That is what happened in Morris, a city of about 5,000 in Minnesota, not far from the South Dakota border. There, the University of Minnesota Morris campus leans left politically, while surrounding farming communities lean right. But both communities broadly support — and have helped to shape — the “Morris Model,” which calls for reducing energy consumption 30 percent by 2030, producing 80 percent of the county’s electricity locally by 2030 (thus guaranteeing it comes from renewable sources) and eliminating landfill waste by 2025.

“We’ve never focused on climate as being the thing to talk about, because you don’t have to,” said Blaine Hill, the city manager, noting the benefits of lower energy bills and more local economic activity from the locally produced power. “You can go around that and just start working on stuff.”
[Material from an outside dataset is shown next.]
Output of a DFT surrogate (not first-principles results)

Calculations on zinc in an interstitial position (Zn_{i}) in Ba2Ag2Te3 (space group R-3m, rhombohedral) with an ML model of the study of a defect (r2SCAN, against HSE06's band edges) (remark: further charges may be stable) yield a ΔEf of the defect at midgap under optimal growth conditions for its formation of 1.97 eV. With ML-r2SCAN with HSE06 band edges, we obtain for iron in an interstitial position (Fe_{i}) in Si (space group Cmcm, orthorhombic) (in the growth environment that most promotes this defect) (remark: further charges may be stable) a formation energy with the Fermi level at midgap of 2.54 eV. With ML-r2SCAN with HSE06 band edges, we obtain for tin on the boron site (SnB) in BP (space group F-43m, cubic) (in the growth environment that most promotes this defect) (remark: further charges may be stable) a formation energy with the Fermi level at midgap of 3.31 eV. Calculations on Al on Si's site in Cd2SnSiAs4 (space group I-4) with an ML model of the study of a defect (r2SCAN+rVV10, against HSE06's band edges) (remark: further charges may be stable) yield a ΔEf of the defect at midgap under optimal growth conditions for its formation of 0.25 eV. Calculations on bromine on the sulfur site (BrS) in Cu2CdSnSe2S2 (space group C2, monoclinic) (in the growth environment that most promotes this defect) with ML-r2SCAN with HSE06 band edges (remark: further charges may be stable) yield a formation energy with the Fermi level at midgap of 0.65 eV. Calculations on calcium on the potassium site (CaK) in KHF2 (space group I4/mcm, tetragonal) (in the growth environment that most promotes this defect) with ML-r2SCAN with HSE06 band edges (remark: further charges may be stable) yield a formation energy with the Fermi level at midgap of 0.43 eV. Calculations on boron in an interstitial position (B_{i}) in MgZnS2 (space group Pmc21, orthorhombic) (in the growth environment that most promotes this defect) with ML-r2SCAN with HSE06 band edges (remark: further charges may be stable) yield a formation energy with the Fermi level at midgap of 3.83 eV. With an ML model of the study of a defect (r2SCAN, against HSE06's band edges), we obtain for N on Te's site in Mg3ZnTe4 (space group Pmn21) (remark: further charges may be stable) a ΔEf of the defect at midgap under optimal growth conditions for its formation of 1.44 eV. Calculations on interstitial H in Hf5Mn2Se3O20 (space group I-4) with an ML model of the study of a defect (r2SCAN, against HSE06's band edges) (remark: further charges may be stable) yield a ΔEf of the defect at midgap under optimal growth conditions for its formation of 0.91 eV. With ML-r2SCAN+rVV10 with HSE06 band edges, we obtain for interstitial H in Ba2CaAl2As4 (space group C2/m) (in the growth that favours it most) (remark: further charges may be stable) a formation energy with the Fermi level at midgap of 1.09 eV. With ML-r2SCAN with HSE06 band edges, we obtain for barium on the potassium site (BaK) in trigonal K2GeF6 (in the growth environment that most promotes this defect) (remark: further charges may be stable) a formation energy with the Fermi level at midgap of -0.92 eV. With ML-r2SCAN with HSE06 band edges, we obtain for arsenic on the germanium site (AsGe) in BaGe(PO4)2 (space group C2/m, monoclinic) (in the growth environment that most promotes this defect) (remark: further charges may be stable) a formation energy with the Fermi level at midgap of 0.75 eV. With ML-r2SCAN with HSE06 band edges, we obtain for a mercury-on-tin antisite (HgSn) in Ag2HgSnS4 (space group Pc, monoclinic) (in the growth environment that most promotes this defect) (remark: further charges may be stable) a formation energy with the Fermi level at midgap of 1.54 eV. With ML-r2SCAN+rVV10 with HSE06 band edges, we obtain for O on Cd's site in Cd2OS (space group P-4m2) (in the growth that favours it most) (remark: further charges may be stable) a formation energy with the Fermi level at midgap of 2.84 eV. With an ML model of the study of a defect (r2SCAN+rVV10, against HSE06's band edges), we obtain for fluorine in an interstitial position (F_{i}) in AgCuInGaTe4 (space group I-4, tetragonal) (remark: further charges may be stable) a ΔEf of the defect at midgap under optimal growth conditions for its formation of 0.88 eV. With an ML model of the study of a defect (r2SCAN+rVV10, against HSE06's band edges), we obtain for hydrogen in an interstitial position (H_{i}) in AgMg2InSe4 (space group Cm, monoclinic) (remark: further charges may be stable) a ΔEf of the defect at midgap under optimal growth conditions for its formation of 1.20 eV.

Morris has solar panels on its community center, library, liquor store and city hall. It has installed an electric-vehicle charging station at the grocery store and is working on a composting program. The university has solar panels on poles, high enough for cows to graze underneath, and two wind turbines.

The University of Minnesota’s West Central Research and Outreach Center uses wind energy to create fertilizer for crops that grow beneath the turbines — circumventing the traditional, emissions-intensive process of making fertilizer, which is normally derived from petroleum.

Mike Reese, the director of renewable energy at the research center, said it didn’t matter that he had political disagreements with Troy Goodnough, the sustainability director at the University of Minnesota Morris.

“Troy is on the more liberal side, I’m on the more conservative side,” Mr. Reese said. “But we also share the same philosophies when it comes to changing climate, resiliency, but especially on generating wealth and making our community better for the next generations.”

Mr. Goodnough said the campus often helped demonstrate technologies that were later adopted by the city. That’s helped residents to consider options they might have otherwise dismissed.

“I have people coming up to me and going: ‘Hey, how did you do that solar system on your roof?’” Mr. Hill said. “‘That looks kind of cool.’”

One advantage of community strategies is that they can be tailored to the needs of the local economy — in the case of Morris, farming.

Phoenix, a sprawling, hot and car-dependent city, has focused on electric-vehicle adoption and mitigating the effects of life-threatening heat waves.

The city has allocated $6 million to plant trees in primarily low-income neighborhoods. It has installed 40 miles of cool pavement, which can lower nighttime temperatures. And it has a plan to bring 280,000 electric vehicles to city roads by 2030.

The city council committee that developed that plan includes elected officials as well as representatives of utilities, auto manufacturers and environmental justice groups. It hosted one meeting between housing developers — who were reluctant to install electric vehicle charging stations in new buildings — and representatives from Ford and General Motors. Councilwoman Yassamin Ansari said the session seemed to help the developers realize that installing chargers was in line with market trends.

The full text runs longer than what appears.